Let's start with an action and rewrite it in several steps:

$\div \frac{a}{b}$

the opposite of $\times \frac{a}{b}$

the opposite of "$\times a$ then $\div b$"

$\times b$ then $\div a$

$\times \frac{b}{a}$

Answer 18

I recently tried to explain the invert-and-multiply process to a handful of 5th graders and I was surprised at how it went. I'm not their teacher so I don't really know what they do in class, but I started by asking them to compute $\frac{15}{8}\div \frac{3}{2}$. I expected them to know how to invert and multiply and to use that process to get the answer. Then I planned to confuse them by asking ``Why not just divide across? Look, $15\div 3=5$ and $8\div 2=4$! Magic, huh? So how come your teachers didn't teach it that way?'' So imagine my surprise when they did divide across and they didn't know how to invert and multiply! (I should email their teachers and see if this is actually what they're supposed to know or if they had forgotten some things.) Of course, if they're comfortable with multiplying fractions (perhaps by using some visual representation like in the question) and the fact that $a/b=c$ means $a=bc$, it makes sense that they would know you can divide across. If you can get them to this point, the rest isn't so bad.

What I did next was ask them something like $\frac{15}{7}\div \frac{3}{2}$, and then mention that it sure would be nice if the left denominator were a multiple of $2$ and we could divide across, so we wrote it as $\frac{30}{14}\div \frac{3}{2}$ and did just that, getting $\frac{10}{7}$. I made no attempt to write it as $\frac{15}{7}\times \frac{2}{3}$ because that's too much information at once. This was just to show them that even when it initially looks like we can't divide across, sometimes (always?) if we're clever we can.
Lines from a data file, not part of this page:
O -0.891 15.302 -3.156
O 5.103 18.701 -3.165
O -0.907 1.647 -3.133
O -0.901 8.472 -3.137
O 5.076 11.882 -3.116
O -6.882 18.71 -3.123
O -0.931 22.131 -3.127
O 1.423 22.911 -1.259
O -4.5 5.828 -1.233
O 1.47 9.23 -1.234
O -4.503 12.649 -1.234
O 7.444 12.653 -1.23
O 1.462 16.035 -1.245
O -10.491 16.069 -1.233
O -4.501 19.483 -1.239
O -2.802 3.164 -1.117
O -1.315 6.169 -1.127
O 3.172 6.566 -1.122
O -7.279 9.595 -1.142
O 4.661 9.57 -1.126
O -2.796 9.983 -1.121
O -1.318 12.992 -1.13
O 10.64 12.996 -1.125
O -8.786 13.391 -1.119
O 3.175 13.4 -1.125
O -7.295 16.409 -1.127
O 4.66 16.409 -1.14
O -2.791 16.807 -1.13
O -1.306 19.81 -1.141
N 3.148 20.248 -1.141
O -2.817 23.642 -1.133
Cu -8.958 11.908 -0.014
Pa 8.965 11.942 0
Pa -8.968 15.353 -0.001
Pa 2.986 15.365 -0.001
Cu 5.972 17.095 -0.014
Pa -2.975 18.775 -0.009
Cu 2.971 18.786 -0.038
Cu 0.026 20.455 -0.011
Pa 2.989 22.118 -0.038

N in place of one O atom (Cu32NO175Pa64, charge +1), relaxed in r2SCAN:
272
Lattice="-7.5011 0 -13.2671 -11.9616 13.6546 -0.0022 11.9616 13.6546 0.0022" pbc="T T T"
Cu -7.495 0.007 -13.252
Pa -4.503 8.53 -13.257
Cu -16.517 11.967 -13.257
Pa -10.449 11.958 -13.259
Pa -16.471 15.38 -13.261
Cu -13.425 17.08 -13.266
Cu -4.497 5.121 -13.23
Cu -7.477 6.838 -13.236
Cu -10.46 8.535 -13.244
Cu -1.512 10.23 -13.248
Cu -13.42 10.293 -13.213
Cu -4.527 11.892 -13.241
Cu -7.48 13.636 -13.233
Cu -10.458 15.368 -13.243
Cu 1.491 15.361 -13.242
Cu -1.494 17.039 -13.234
Cu -4.701 18.639 -13.247
O -12.088 17.741 -12.153
O -10.609 20.733 -12.158
O -6.198 21.201 -12.153
O -4.691 3.665 -12.105
O -10.638 7.073 -12.123
O -6.16 7.482 -12.1
O -4.701 10.459 -12.091
O -12.094 10.934 -12.1
O -0.192 10.893 -12.121
O -10.632 13.909 -12.118
O 1.297 13.903 -12.121
O -18.139 14.324 -12.118
O -6.168 14.287 -12.092
O -4.695 17.205 -12.086
O -0.167 17.713 -12.127
O -3.098 21.5 -12.096
O -4.715 24.152 -12.142
O -8.967 4.429 -12.009
O -2.986 7.835 -12.011
O -8.937 11.261 -12
O 2.988 11.257 -12.025
O -3.036 14.617 -12.006
O -14.965 14.659 -12.022
O -8.925 18.084 -12.03
O -12.565 8.604 -10.203
O -12.563 15.427 -10.151
O -6.579 18.839 -10.172
O -6.593 5.185 -10.08
O -0.598 8.593 -10.131
O -0.613 15.42 -10.133
O -6.588 25.676 -10.103
O -7.086 2.628 -9.958
O -1.09 6.032 -10.003
O -7.079 9.446 -9.964
O -14.584 10.239 -9.993
Pa 3.361 11.027 -9.95
O -6.59 12.006 -10.047
O -13.06 12.868 -9.971
O -1.101 12.856 -9.971
O -7.06 16.284 -9.954
O -2.628 17.059 -9.953
Pa -12.464 17.63 -9.975
Pa -0.519 17.627 -9.951
O -1.105 19.693 -10.027
O -8.593 20.484 -9.951
Pa -10.699 21.041 -9.958
Pa -6.484 21.046 -9.983
Pa -2.632 21.275 -10.029
O -7.064 23.115 -10.001
Pa -4.735 24.45 -9.952
Pa -4.73 3.974 -9.913
Pa -8.614 4.202 -9.93
O -4.143 6.031 -9.894
O -8.61 6.83 -9.935
Pa -10.722 7.388 -9.941
Pa -6.499 7.386 -9.917
Pa -2.617 7.607 -9.939
O 1.843 9.445 -9.91
O -10.137 9.454 -9.881
O -2.622 10.227 -9.924
Pa -12.473 10.804 -9.938
Pa -4.734 10.786 -9.907
Pa -0.513 10.796 -9.937
Pa -8.609 11.022 -9.92
O -16.101 12.86 -9.907
O -4.15 12.851 -9.883
O -8.597 13.663 -9.918
O 3.354 13.659 -9.939
Pa -10.707 14.221 -9.933
Pa -6.486 14.212 -9.899
Pa 1.244 14.212 -9.937
Pa 5.463 14.222 -9.927
Pa -14.585 14.44 -9.946
Pa -2.63 14.431 -9.934
O -10.118 16.284 -9.913
O 1.825 16.281 -9.901
O -14.58 17.07 -9.949
Pa -4.733 17.615 -9.915
Pa -8.59 17.859 -9.943
O -4.14 19.682 -9.948
O 1.342 12.007 -9.757
O -10.606 18.843 -9.768
O -4.639 1.772 -9.735
O -4.639 8.585 -9.715
O -10.616 12.019 -9.741
O -4.635 15.414 -9.65
O 1.333 18.84 -9.739
O -4.634 22.251 -9.714
O -2.253 7.819 -7.864
O 3.707 11.249 -7.868
O -14.221 14.685 -7.87
O -2.256 14.653 -7.858
O -8.233 18.098 -7.868
O -2.23 21.521 -7.948
O -8.292 4.443 -7.841
O 0.926 7.489 -7.768
O -12.529 10.507 -7.753
O -8.278 11.227 -7.835
O -11.041 14.335 -7.754
O 0.918 14.313 -7.758
O -12.513 17.332 -7.775
O -0.577 17.316 -7.763
O -6.555 20.732 -7.782
O 0.925 21.142 -7.75
O -5.066 24.548 -7.768
O -5.085 4.085 -7.732
O -6.569 7.089 -7.721
O -0.556 10.488 -7.746
O -5.078 10.869 -7.725
O -6.558 13.898 -7.715
O 5.408 13.925 -7.738
O -5.056 17.764 -7.74
Cu -0.811 18.774 -6.651
Cu -6.755 22.194 -6.659
Cu -3.758 3.448 -6.601
Pa -6.775 5.132 -6.6
Cu -0.731 5.124 -6.626
Cu -9.729 6.862 -6.58
Cu 2.24 6.856 -6.615
Cu -6.765 8.53 -6.571
Pa -0.744 8.53 -6.619
Cu -3.758 10.211 -6.601
Pa -6.756 11.927 -6.605
Cu -0.737 11.945 -6.616
Pa 5.227 11.949 -6.633
Cu -12.698 11.962 -6.616
Cu -9.73 13.685 -6.606
Cu 2.238 13.681 -6.614
Pa -12.713 15.39 -6.626
Cu -6.729 15.364 -6.594
Pa -0.75 15.365 -6.62
Cu 5.222 15.374 -6.589
Cu -3.741 17.105 -6.604
Pa -6.733 18.803 -6.611
Pa -0.761 22.197 -6.642
Cu -3.755 23.87 -6.641
O -2.425 2.803 -5.482
O -0.935 6.57 -5.487
O -2.424 9.575 -5.483
O 5.032 9.984 -5.503
O -8.412 13.02 -5.476
O 3.562 13.026 -5.489
O -12.901 13.426 -5.497
O -0.943 13.403 -5.495
O -2.424 16.43 -5.484
O -6.918 16.834 -5.484
O 5.004 16.834 -5.458
O -8.407 19.854 -5.479
O -1.024 20.231 -5.532
O -2.435 23.232 -5.497
O -8.414 6.243 -5.411
O 0.779 9.219 -5.374
O -6.983 9.979 -5.437
O 6.742 12.643 -5.388
O 0.784 16.024 -5.376
O -11.188 16.072 -5.379
O -5.209 19.49 -5.363
O -5.275 5.781 -5.321
O -5.247 12.609 -5.349
O 0.732 22.873 -5.349
O 3.136 8.469 -3.452
O -2.85 11.883 -3.456
O 1.105 20.535 -3.546
O -2.862 25.551 -3.478
O -2.863 5.08 -3.377
O -9.294 10.988 -3.432
O 2.651 11.023 -3.363
O -3.342 14.442 -3.356
O 8.627 14.463 -3.356
O -8.836 15.3 -3.441
O 2.649 17.833 -3.421
O -9.317 17.864 -3.352
O -2.848 18.705 -3.408
Pa -1.007 19.928 -3.359
O -3.318 21.262 -3.384
Pa -2.761 2.874 -3.302
O -4.883 3.457 -3.301
O -0.416 4.213 -3.286
Pa -4.908 6.055 -3.251
Pa -0.992 6.274 -3.298
Pa 3.227 6.27 -3.293
O 1.116 6.837 -3.291
O -6.429 7.636 -3.319
O -3.38 7.635 -3.336
Pa 1.114 9.452 -3.296
Pa -2.776 9.679 -3.3
Pa 4.99 9.687 -3.31
O -4.882 10.264 -3.277
O -0.398 11.035 -3.276
Pa -4.875 12.867 -3.278
Pa 7.095 12.892 -3.311
Pa -12.97 13.113 -3.315
Pa -8.75 13.091 -3.303
Pa -0.992 13.091 -3.315
Pa 3.22 13.082 -3.312
O -10.854 13.645 -3.311
O 1.114 13.659 -3.341
O -6.391 14.452 -3.283
O 5.593 14.474 -3.295
O 3.136 15.288 -3.307
Pa -10.847 16.296 -3.3
Pa 1.107 16.276 -3.294
Pa -6.975 16.513 -3.298
Pa -2.764 16.499 -3.304
Pa 4.98 16.535 -3.263
O -4.866 17.07 -3.296
O -0.389 17.872 -3.341
Pa -4.863 19.708 -3.286
O -6.382 21.279 -3.254
Pa 1.081 23.129 -3.258
Pa -2.757 23.342 -3.316
O -4.865 23.889 -3.323
O -0.439 24.69 -3.301
Pa -6.997 9.699 -3.239
Pa 3.145 19.899 -3.223
O -0.901 1.659 -3.123
O -0.912 8.473 -3.129
O 5.086 11.895 -3.125
O -0.905 15.3 -3.113
O -6.876 18.719 -3.112
O -6.9 11.901 -3.04
O -0.907 22.124 -3.044
O 5.037 18.735 -2.916
O -8.858 8.457 -2.847
O -4.521 5.874 -1.181
O 1.467 9.242 -1.219
O -4.487 12.675 -1.209
O 7.453 12.671 -1.23
O -10.498 16.094 -1.22
O 1.434 16.084 -1.205
O -4.453 19.516 -1.212
O -1.098 19.767 -1.158
O 1.283 23.068 -1.157
O -2.797 3.154 -1.118
O -1.286 6.187 -1.112
O 3.18 6.566 -1.107
O 4.667 9.593 -1.123
O -7.222 9.662 -1.07
O -2.789 9.99 -1.11
O -1.281 13 -1.127
O 10.653 13.007 -1.128
O 3.147 13.328 -1.12
O -8.819 13.414 -1.124
O -7.27 16.426 -1.11
O 4.679 16.385 -1.081
O -2.773 16.816 -1.116
O -2.837 23.654 -1.138
N 2.504 20.07 -1.025
Cu 0.629 20.203 -0.419
Pa 2.929 22.256 -0.116
Pa -2.969 5.127 -0.003
Pa 8.971 11.955 0.003
Pa 2.979 15.299 -0.024
Pa -2.897 18.798 -0.029
Cu -3.015 22.195 -0.019

N in place of one O atom (Cu32NO175Pa64, atomic moments summing to 0.9 μB), loosely relaxed in r2SCAN:
272
Lattice="-7.5011 0 -13.2671 -11.9616 13.6546 -0.0022 11.9616 13.6546 0.0022" pbc="T T T"
Pa -10.479 5.121 -13.251
Cu -16.52 11.958 -13.258
Pa -10.459 11.951 -13.256
Pa 1.464 11.951 -13.258
Pa -16.475 15.375 -13.257
Cu -4.502 5.121 -13.229
Cu -7.495 6.807 -13.234
Cu -10.464 8.533 -13.24
Pa -4.521 8.525 -13.249
Cu -1.524 10.218 -13.241
Cu -13.427 10.284 -13.211
Cu -4.536 11.893 -13.237
Cu -7.491 13.632 -13.231
Cu -10.471 15.357 -13.234
Cu 1.487 15.362 -13.24
Cu -1.507 17.035 -13.23
Cu -4.724 18.643 -13.236
Cu -7.497 27.292 -13.244
O -12.085 17.745 -12.155
O -10.608 20.721 -12.16
O -4.695 3.663 -12.103
O -10.646 7.073 -12.115
O -6.179 7.47 -12.1
O -4.711 10.457 -12.09
O -12.103 10.927 -12.094
O -0.202 10.891 -12.118
O -10.647 13.898 -12.111
O 1.293 13.903 -12.118
O -18.143 14.317 -12.115
O -6.178 14.288 -12.091
O -4.699 17.2 -12.081
O -0.181 17.71 -12.119
O -6.195 21.206 -12.119
O -3.097 21.489 -12.084
O -4.718 24.141 -12.141
O -8.962 4.418 -12.005
O -2.994 7.827 -12.014
O 2.982 11.246 -12.02
O -8.949 11.251 -11.996
O -3.04 14.614 -12.001
O -14.968 14.652 -12.019
O -8.959 18.101 -12.029
O -12.572 8.6 -10.185
O -6.586 18.84 -10.18
O -6.597 5.181 -10.078
O -0.602 8.592 -10.131
O -6.596 12.005 -10.058
O -12.572 15.425 -10.147
O -0.62 15.417 -10.13
O -6.597 25.672 -10.113
O -7.091 2.622 -9.96
O -1.09 6.034 -10.019
O -7.084 9.445 -9.962
O -14.591 10.24 -9.988
O -13.066 12.865 -9.968
O -1.108 12.854 -9.97
O -7.073 16.281 -9.958
O -14.584 17.07 -9.953
Pa -12.465 17.628 -9.978
O -1.112 19.688 -10.017
Pa -10.702 21.036 -9.956
Pa -6.483 21.044 -9.961
Pa -2.638 21.272 -10.019
O -7.071 23.113 -9.983
Pa -4.742 24.449 -9.954
Pa -4.735 3.971 -9.911
Pa -8.617 4.197 -9.925
O -4.144 6.029 -9.89
O -8.615 6.825 -9.928
Pa -10.727 7.387 -9.932
Pa -6.507 7.383 -9.913
Pa -2.62 7.605 -9.943
O 1.842 9.44 -9.909
O -10.141 9.451 -9.876
O -2.628 10.226 -9.926
Pa -12.479 10.8 -9.929
Pa -4.743 10.786 -9.907
Pa -0.52 10.793 -9.934
Pa -8.616 11.022 -9.918
Pa 3.355 11.023 -9.945
O -16.111 12.861 -9.905
O -4.155 12.85 -9.879
O -8.606 13.66 -9.916
O 3.348 13.656 -9.934
Pa -10.716 14.218 -9.93
Pa -6.497 14.211 -9.898
Pa 1.237 14.21 -9.933
Pa 5.458 14.217 -9.927
Pa -14.59 14.436 -9.943
Pa -2.637 14.431 -9.93
O -10.127 16.286 -9.924
O 1.821 16.276 -9.893
O -2.635 17.056 -9.944
Pa -4.742 17.615 -9.917
Pa -0.527 17.623 -9.945
Pa -8.598 17.864 -9.947
O -4.152 19.683 -9.931
O -8.596 20.48 -9.944
O 1.335 12.003 -9.759
O 1.327 18.836 -9.753
O -4.644 1.77 -9.735
O -4.643 8.583 -9.731
O -10.624 12.016 -9.728
O -4.644 15.411 -9.651
O -10.614 18.842 -9.722
O -4.637 22.253 -9.703
O -2.259 7.815 -7.869
O 3.703 11.249 -7.865
O -14.231 14.673 -7.867
O -2.266 14.653 -7.855
O -8.225 18.096 -7.874
O -2.246 21.513 -7.939
O -8.299 4.429 -7.841
O 0.922 7.496 -7.766
O -8.281 11.227 -7.836
O -11.045 14.341 -7.75
O 0.912 14.311 -7.755
O -12.535 17.323 -7.781
O -0.579 17.315 -7.757
O -6.544 20.736 -7.76
O -5.07 24.556 -7.768
O -5.089 4.086 -7.731
O -6.568 7.085 -7.722
O -12.538 10.501 -7.746
O -0.564 10.486 -7.745
O -5.082 10.871 -7.727
O -6.564 13.895 -7.714
O 5.408 13.922 -7.738
O -5.062 17.759 -7.74
O 0.915 21.135 -7.744
Cu -3.763 3.444 -6.599
Pa -6.785 5.131 -6.599
Cu -0.774 5.123 -6.648
Cu 2.237 6.855 -6.616
Cu -6.765 8.528 -6.572
Pa -0.751 8.527 -6.62
Cu -3.764 10.209 -6.602
Pa -6.761 11.924 -6.602
Cu -0.743 11.944 -6.612
Cu -12.703 11.959 -6.61
Pa 5.224 11.95 -6.629
Cu -9.734 13.686 -6.604
Cu 2.234 13.679 -6.609
Pa -12.723 15.385 -6.625
Cu -6.735 15.361 -6.592
Pa -0.758 15.363 -6.618
Cu 5.221 15.373 -6.589
Cu -3.745 17.107 -6.601
Pa -6.732 18.798 -6.606
Cu -0.819 18.772 -6.643
Cu 2.228 20.508 -6.576
Cu -6.721 22.195 -6.623
Pa -0.772 22.189 -6.64
Cu -3.762 23.873 -6.638
O -2.434 2.787 -5.478
O -0.95 6.566 -5.494
O -2.432 9.565 -5.483
O 5.036 9.995 -5.487
O -8.418 13.015 -5.474
O 3.557 13.02 -5.482
O -12.908 13.424 -5.492
O -0.953 13.403 -5.491
O -2.427 16.439 -5.474
O -6.929 16.831 -5.48
O 5.001 16.832 -5.454
O -8.411 19.845 -5.478
O -1.048 20.23 -5.523
O -2.444 23.232 -5.493
O -8.416 6.226 -5.412
O 0.768 9.226 -5.373
O -6.987 9.978 -5.437
O 6.737 12.644 -5.38
O 0.779 16.012 -5.375
O -11.205 16.078 -5.374
O -5.284 5.783 -5.321
O -5.25 12.613 -5.349
O -5.208 19.472 -5.346
O 0.716 22.869 -5.343
O 3.124 8.468 -3.463
O -2.854 11.878 -3.462
O 1.088 20.537 -3.536
O -2.872 25.549 -3.475
O -2.872 5.073 -3.435
O -9.31 10.991 -3.423
O 2.645 11.019 -3.358
O -3.343 14.436 -3.354
O -8.843 15.297 -3.444
O 2.641 17.829 -3.411
O -9.329 17.861 -3.355
O -0.398 17.865 -3.373
Pa -1.008 19.927 -3.35
O -3.338 21.261 -3.397
Pa -2.77 2.873 -3.299
O -0.428 4.205 -3.272
Pa -4.913 6.045 -3.253
Pa -1.005 6.267 -3.303
Pa 3.216 6.269 -3.296
O 1.105 6.83 -3.293
O -6.428 7.629 -3.31
O -3.383 7.627 -3.326
Pa 1.106 9.451 -3.297
Pa -2.781 9.675 -3.3
Pa 4.978 9.687 -3.301
O 7.085 10.233 -3.307
O -4.885 10.262 -3.279
O -0.404 11.031 -3.269
Pa -4.877 12.863 -3.278
Pa 7.087 12.891 -3.302
Pa -12.977 13.106 -3.31
Pa -8.759 13.086 -3.302
Pa -0.999 13.089 -3.309
Pa 3.213 13.081 -3.304
O -10.864 13.647 -3.305
O 1.108 13.653 -3.337
O -6.395 14.448 -3.275
O 5.583 14.47 -3.289
O 8.616 14.462 -3.349
O 3.128 15.284 -3.315
Pa -10.855 16.291 -3.296
Pa 1.102 16.274 -3.293
Pa -6.979 16.507 -3.297
Pa -2.769 16.493 -3.295
Pa 4.969 16.532 -3.263
O -4.871 17.07 -3.314
O 7.07 17.104 -3.287
O -2.856 18.708 -3.259
Pa -4.881 19.707 -3.268
Pa 1.071 23.12 -3.253
Pa -2.77 23.339 -3.313
O -0.45 24.687 -3.296
Pa -7 9.693 -3.24
Pa 3.14 19.899 -3.219
O -6.4 21.277 -3.249
O -0.91 1.654 -3.116
O -0.917 8.467 -3.134
O 5.079 11.894 -3.109
O -0.909 15.298 -3.095
O -6.891 18.714 -3.098
O -6.906 11.898 -3.045
O -0.925 22.122 -3.027
O -8.863 8.458 -2.879
O 5.032 18.728 -2.915
O -4.514 5.86 -1.185
O 1.458 9.239 -1.218
O -4.496 12.668 -1.209
O 7.445 12.673 -1.221
O -10.501 16.091 -1.218
O 1.426 16.086 -1.205
O -4.509 19.541 -1.187
O -1.08 19.753 -1.154
O 1.282 23.049 -1.155
O -2.803 3.16 -1.115
O -1.307 6.168 -1.117
O 3.166 6.568 -1.108
O -7.228 9.649 -1.072
O 4.653 9.583 -1.117
O -2.794 9.986 -1.111
O -1.291 12.991 -1.124
O 10.647 12.993 -1.124
O 3.141 13.331 -1.115
O -8.823 13.41 -1.121
O -7.273 16.418 -1.108
O 4.67 16.38 -1.083
O -2.788 16.798 -1.109
O -2.846 23.653 -1.133
N 2.515 20.082 -1.03
Cu 0.627 20.183 -0.372
Pa -2.908 18.799 -0.063
Pa 2.926 22.236 -0.11
Pa 2.97 15.304 -0.02
Cu -5.925 17.08 0
Cu -3.017 22.191 -0.013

I did several more examples like this, where only one numerator or denominator was a multiple of the other one.

Then I jumped to something like $\frac{13}{7}\div \frac{3}{2}$ and as usual I made, say, the numerators nice: $$\frac{13}{7}\div \frac{3}{2}=\frac{13\times 3}{7\times 3}\div \frac{3}{2}$$ All this time I kept telling them to resist their urge to immediately compute $13\times 3$ and $7\times 3$, and by now I think they were starting to understand that it's much easier to leave it in the above form. The next step was to get the left denominator to be a multiple of $2$, which by now was easy. $$\frac{13}{7}\div \frac{3}{2}=\frac{13\times 3}{7\times 3}\div \frac{3}{2}=\frac{13\times 3\times 2}{7\times 3\times 2}\div \frac{3}{2}$$ Dividing across gives $\frac{13\times 2}{7\times 3}=\frac{26}{21}$. Only then did I call attention to the fact that $\frac{13\times 2}{7\times 3}=\frac{13}{7}\times\frac{2}{3}$, and isn't it funny that the second fraction got flipped and the division turned into a multiplication? Then we went through all the previous examples to see if that funny thing happened in all of them too.

So it didn't go the way I anticipated, but I was happy with the result.